“For the first time, we are going to ensure fair treatment between our companies, which pay a carbon price in Europe, and their foreign competitors, which do not. This is a major step that will allow us to do more for the climate while protecting our companies and our jobs.”
CBAM starts on limited scale October 1, 2023 and goes into full force in 2026.
Carbon credit prices will jump. The EU’s carbon credit market has a fixed supply. Importers must buy these credits if they have high emissions. Demand will far exceed supply.
Importers must provide an audited emissions statement on their prior year emissions, and a calculation of product-level emissions intensity, which is used to set their CBAM tax level by product.
HOW CBAM WORKS
Regulators use audited emissions statements to determine the import tax
Source: European Commission
The tax amount is based total emissions in the prior year appropriately allocated to imported product.

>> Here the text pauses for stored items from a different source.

DFT results

LaNiGa3 (I-4m2) | LDA | density of electronic states g(E) within roughly 0.2 eV on either side of the Fermi level: 0.476 states/eV per atom
HgMoO4 (C2/c), +0.8% uniaxial strain along [100] | HSE | theoretical lowest direct band-gap energy E_dir: 3.750 eV
monoclinic AlNb₂MoW₂ (C2/m, no. 12) | GGA-PBEsol | average distance between Mo and its 8 nearest neighbours: 2.766 angstrom | average distance between W and its 8 nearest neighbours: 2.746 angstrom
rhombohedral B₇N₆As (R3m, no. 160) | GGA-PBEsol | min. optical phonon freq. at Γ (imag. as negative): 73.07 1/cm
orthorhombic ordered Hf₀.₅Zr₀.₅SnO₄ (Immm, no. 71) | GGA-PBEsol | average ε∞: 4.690 | directionally averaged long-wavelength refractive index: 2.166
tetragonal Ni₂AuSi (P4/mmm, no. 123) | GGA-PBEsol | formation enthalpy: -0.21 eV/atom
rhombohedral Ti₂Ge₃C₅ (R3m, no. 160) | GGA-PBEsol | formation enthalpy: 0.18 eV/atom
orthorhombic MnGa (Cmcm, no. 63) | vdW-DF-cx | density of electronic states g(E) within roughly 0.2 eV on either side of the Fermi level: 0.554 states/eV per atom | ⟨vF⟩: 3.544 10⁵ m/s | spin polarisation near the Fermi level: -9.16 % | maximum local spin moment: 2.519 μ_B
In3AlP3As (Amm2), +1.2% biaxial strain in the (010) plane | SCAN+rVV10 | volume: 25.1 Å3/atom
tetragonal Mg₂AgInS₄ (I4̄2m, no. 121) | r²SCAN (remark: without LO-TO splitting) | highest-frequency Γ mode without LO–TO splitting: 344 1/cm
2H-ScCuO2 (P63/mmc) | GGA-PBEsol | volume: 12.6 Å3/atom [measured: volume 12.74 Å³/atom (290 K, diffraction)]
monoclinic Ba₂AuIn₃ (Cm, no. 8) | MS0 | density of electronic states g(E) within roughly 0.2 eV on either side of the Fermi level: 0.706 states/eV per atom
monoclinic Nb₅Mo₃C₄ (Cm, no. 8) | optB88-vdW | density of electronic states g(E) within roughly 0.4 eV on either side of the Fermi level: 0.456 states/eV per atom
tetragonal LaCuNiP₂ (I4̄m2, no. 119) | GGA-PBEsol | elastic modulus C33: 107.1 GPa | elastic modulus C44: 40.73 GPa | ħω_p (directional average): 4.147 eV | Drude ħω_p (ab-plane component): 4.062 eV | ωp ∥ c: 4.311 eV | direction-averaged ρλ: 13.15 10⁻¹⁶ Ω m²
tetragonal BeZnGe₂N₄ (I4̄, no. 82) | HSE | theoretical energy band gap: 3.82 eV
hexagonal YTi₂Al₆ (P6/mmm, no. 191), using the YSc₂Al₆ cell parameters | r²SCAN | density of electronic states g(E) within roughly 0.2 eV on either side of the Fermi level: 0.488 states/eV per atom
rhombohedral Sb₂S₂Se (R3̄m, no. 166), at 3 GPa | LDA (remark: without LO-TO splitting) | highest-frequency Γ mode without LO–TO splitting: 289 1/cm
tetragonal BeIn₂SiN₄ (I4̄2m, no. 121) | GGA-PBEsol | min. optical phonon freq. at Γ (imag. as negative): 153.2 1/cm | average ε∞: 6.327 | directionally averaged long-wavelength refractive index: 2.515
ZrSnSSe3 (P3m1), at 1.5 GPa | r2SCAN+rVV10 | volume: 24.2 Å3/atom
BaMoO4 (Cmcm) | PET-OMat-S (machine-learned potential) | min. optical phonon freq. at Γ (imag. as negative): 11.55 1/cm
CaCo2SiGa (I4mm) | MACE-MPA-0 (machine-learned potential) | bulk elastic modulus: 85 GPa
Pb5STe4 (R3m) | HSE | theoretical energy band gap: 1.02 eV
orthorhombic BiSbO₃ (Pna2₁, no. 33), +3% strain along the [100] axis, no transverse cell relaxation | GGA-PBEsol | static k value: 28.0
tetragonal CeNi₂B₂C (cerium nickel borocarbide) (I4/mmm, no. 139) | r²SCAN | volume: 11.1 Å3/atom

The importer pays the tax by buying EU ETS certificates, eg the carbon credits issued by EU businesses in the EU’s cap and trade system.
While this seems like just another trade tax, it is actually different. The EU is not only protecting its own businesses, it is effectively creating policy for importers. So the regulation has global reach. And as the tax payment is tied to EU carbon credits, which can only be issued by EU companies, as the price of carbon credits skyrockets, EU companies have greater financial incentive to reduce emissions.